You can have the best strategy in the world but if you don’t know how to implement and apply it correctly then you’re lost. So even if you have a great strategy, someone has to be there guiding you, walking you through implementing it.
That’s the difference between all the programs and learning you did before – they were Informational: you got the info but nothing really changed. But support that is TRANSformational: it walks you through from start to finish, helps you see and close all the holes, deal with the blocks, if you get stuck, they help you through, if you don’t understand, they illuminate it for you.
So be wary of Mistake #3 and make sure that whatever training you decide to invest in, at this point it’s got to be TRANSFORMATIONAL.
You’ve got all the information at this point – don’t invest in anything else unless it involves transformational support.
Now you know the 3 Big Mistakes.
Let other singers make them. Let them be the ones:
- releasing records that no one is listening to and that aren’t making any money
- keep plugging away as the third understudy for a minor role in a non-Equity regional show.
- Keep doing unpaid ensemble work with B and C level opera companies telling them self that they’re just “paying their dues”,
You be the one CHANGING YOUR THINKING to change your singing and make the biggest impact with your talent.

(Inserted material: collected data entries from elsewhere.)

Computed values

compound  case  functional  remark  ΔΔE_ads vs. clean surface (positive = weaker binding) [eV]
IrF6 adsorbed on Ir(111) precovered with 7.8 Si per nm²  1.03 nm² cell  r²SCAN+rVV10//rev-vdW-DF2  the same calculation in rev-vdW-DF2 missed its lab check on clean surfaces; the surface itself rearranges; an adsorbed state may be short-lived; it may split as it lands; it binds differently on the clean surface  -2.22
atomic H on acac-precovered Rh(111) (1.9 acac/nm²)  1.57 nm² cell, acac: acetylacetonate  RPBE//rev-vdW-DF2  the same calculation in rev-vdW-DF2 missed its lab check on clean surfaces; the clean surface's cell may differ in width  0.08
Ru(dmbd)(CO)3 adsorbed on Ru(0001) precovered with 1.3 dmbd per nm²  1.59 nm² cell, dmbd: 2,3-dimethylbutadiene  RPBE//rev-vdW-DF2  the same calculation in rev-vdW-DF2 missed its lab check on clean surfaces; a ligand is bound by another atom than usual; an adsorbed state may be short-lived  0.37
Zn(C2H5)2 adsorbed on Mo(110) precovered with 14.3 Zn per nm²  1.12 nm² cell  rev-vdW-DF2  this method missed its lab check on clean surfaces; an adsorbed state may be short-lived; it may split as it lands  1.05
atomic Cl adsorbed on Si-terminated MnP-type RhSi(011) (axes b < a < c) precovered with 3.8 (Cp) per nm²  1.58 nm² cell  rev-vdW-DF2  this method missed its lab check on clean surfaces; the layer rearranges into a higher form than its reference, and a lower one may exist; the search may have missed a lower arrangement of the layer; the clean surface's cell may differ in width  0.43
SiH3SiHSiH3/NiSi(111) (Ni/Si termination, Cp precoverage 1.9 nm⁻²)  simulation cell of 1.54 nm² in the surface plane  optB88-vdW//rev-vdW-DF2  the same calculation in rev-vdW-DF2 missed its lab check on clean surfaces; the clean surface's cell may differ in width  -0.15
Ni(CH2CHCH2)Cp adsorbed on Al/Ni-terminated NiAl(110) precovered with 0.6 Ni(Cp) per nm²  simulation cell of 1.64 nm² in the surface plane  optB88-vdW//rev-vdW-DF2  the same calculation in rev-vdW-DF2 missed its lab check on clean surfaces; the clean surface's cell may differ in width  -0.18
SiH3N(CH3)2 adsorbed on Si-terminated IrSi(011) (axes b < a < c) precovered with 3.8 PF3 per nm²  simulation cell of 1.57 nm² in the surface plane  optB88-vdW//rev-vdW-DF2  the same calculation in rev-vdW-DF2 missed its lab check on clean surfaces; a pose with a barely broken bond is lower; an adsorbed state may be short-lived; it may split as it lands  0.62
Cu(acac)2 adsorbed on Al-terminated θ-CuAl2(001) precovered with 2.7 CH3CH(CH2)CH3 per nm²  1.83 nm² cell, acac: acetylacetonate  optB88-vdW//rev-vdW-DF2  the same calculation in rev-vdW-DF2 missed its lab check on clean surfaces; the surface itself rearranges; it may split as it lands; a bond is so stretched that an adsorbate may be little more than its pieces; the search may have missed a lower arrangement of the layer  0.28
RuO4 adsorbed on Al-terminated RuAl(100) precovered with 4.7 C2H5 per nm²  1.07 nm² cell  RPBE//rev-vdW-DF2  the same calculation in rev-vdW-DF2 missed its lab check on clean surfaces; the layer rearranges into a higher form than its reference, and a lower one may exist; the surface itself rearranges  2.67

YOU BE THE ONE getting the gigs and the recognition that you know you deserve – performing in the most prestigious venues, working with the most elite collaborators, releasing songs to a huge stable of loyal fans – and doing it regularly.
YOU be the one with the BUSINESS MINDSET
- Get a strategy
- Invest in yourself
- Get TRANSformational (rather then informational) support from the best Mentor you can find and spend whatever it takes to work with them.